My marriage is over. We’re still friends (at the moment but I guess time will tell once divorce paperwork is in the mix).
Its been a sexless marriage for more than 5 years and moved into separate rooms more than 6 months ago. We’ve discussed it many times and have agreed that we will separate a month ago but we’ve not yet told our children or parents or friends.
I don’t think anyone will be massively surprised but I know my family will be extremely disappointed. We’ve been holidaying separately with the children for the last couple of years and the relationship is functional from a parenting perspective. We cooperate and are friendly to manage the family schedules around work commitments.

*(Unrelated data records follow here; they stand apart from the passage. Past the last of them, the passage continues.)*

r2SCAN predicts that tetragonal LuFe4P2 (No. 136) has a total magnetic moment per atom of 1.5 Bohr magnetons per atom. r2SCAN gives tetragonal MnFeAl4 (No. 123) a crystal density of 4.54 g/cm³, an energy relative to competing phases of 35 meV per atom, a cohesion energy of 3.93 eV/atom and a N(EF) of 0.21 per eV per atom. r2SCAN+rVV10 predicts that beta-SeO2 (Pmc21) has a modulus of elasticity in shear of 18 GPa and a Young's modulus of 45 GPa. r2SCAN+rVV10 predicts that monoclinic Cs10Nb2Pb5Sn4S8 (No. 8) has a calculated band gap Eg of 0.9 eV.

Calculated properties

Compound & Space group & Case & Functional & Calculated E$_g$^dir [eV] & experiment \\
\hline
ordered Cd$_{0.25}$Hg$_{0.5}$Zn$_{0.25}$Te & I$\bar{4}$, no. 82 & - & r²SCAN & 0.405 & - \\
Ag$_3$P$_{11}$ & Cm, no. 8 & -4.5% (001) biaxial strain, out-of-plane dimension fixed & mTASK & 1.732 & - \\
Cs2PtF6 & P-3m1 & - & rev-vdW-DF2 & 2.625 & - \\
Ta2O5 & P-1 & on the lattice of V2O5 & M06 & 5.593 & unstrained Ta2O5 (Amm2): band gap 4.0 eV (powder, diffuse reflectance) \\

At the r2SCAN meta-GGA level, the (40-1) surface of Cu3Sn4 (space group C2/m) shows a specific surface energy of 0.57 J m-2.

At the r2SCAN meta-GGA level, hexagonal Ba3OsN3 (space group P63/m) shows a V/N of 23.2 Å³/atom.

According to r²SCAN+rVV10, a (100)-oriented orthorhombic Ba2SnSb3 surface (space group Pnma) has a specific surface energy of 0.44 J m-2.

According to HSE06 hybrid DFT, tetragonal Y3Si6N11 (space group P4bm) has a ΔHf of -1.42 eV atom⁻¹.

At the r²SCAN+rVV10 level, rhombohedral TaNb2VSe8 (space group R3m) shows an elongation of the equilibrium crystal shape of 1, a flatness of the crystal's equilibrium form of 4.41, a surface area fraction of the dominant form on the equilibrium crystal shape of 54 %, an average surface energy γ_avg of the Wulff particle of 0.40 J m-2 and a formation energy of a 5 nm nanoparticle of -0.845 eV atom⁻¹.

At the r2SCAN meta-GGA level, Lu3Pt5 (space group P-62m) shows a calculated density of 16.20 g/cm^3, a signed distance to the hull of all other phases (positive above) of -8 meV atom⁻¹, an atomization energy per atom of 6.44 eV atom⁻¹ and an electronic DOS g(EF) of 0.34 per eV per atom.

At the HSE06 hybrid DFT level, tetragonal ordered Hg0.75Zn0.25Te (space group I-42m) shows a calculated smallest valence-to-conduction band separation at the same k-point of 0.47 eV.

According to r2SCAN meta-GGA, a (102)-oriented orthorhombic UVC2 surface (space group Pnma) has a specific surface energy of 2.51 J m-2.

At the r2SCAN meta-GGA level, a (1-10)-oriented trigonal Ag18CoN6Se5O18 surface (space group P3) shows a specific surface energy of 0.49 J m-2.

At the r2SCAN meta-GGA level, a (111)-oriented monoclinic Ca3Al2TiSi3O13F2 surface (space group Cc) (remark: may be polar) shows a specific surface energy of 1.58 J m-2.

At the r²SCAN+U level, tetragonal BaMn2V2O8 (space group I41/acd) shows a surface oxygen vacancy formation energy of 4.25 eV.

According to r²SCAN, with faces that a learned potential relaxed and DFT didn't, monoclinic Sr3Ge2N2 (space group P21/m) has a formation energy of a 5 nm nanoparticle from MLIP-relaxed slabs (no DFT relaxation) of -0.652 eV atom⁻¹.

We need to tell the kids and I’ve suggested that this weekend is a good time as we have half term to let it sink in and be available and ready to talk lots. He didn’t want us to split but has reluctantly agreed that we can’t keep having the divorce conversation every few months for years on end. When I suggested it earlier (I.e. telling the kids) he said he thinks it’s catastrophic and there’s no going back and we will be dealing with the fallout for the rest of our lives. I do understand that but I’ve sadly come to the realisation that if we don’t take these difficult steps then we will be in this miserable limbo forever and I also don’t think we are modelling healthy relationships.
I feel like I’ve been at the edge of a cliff trying to get the courage to make the changes which impact everyone for so long. I just don’t know how to make the next step knowing that it plunges us all into misery for a time. I’m convinced it’s the right thing in the long term but how did others get over this step?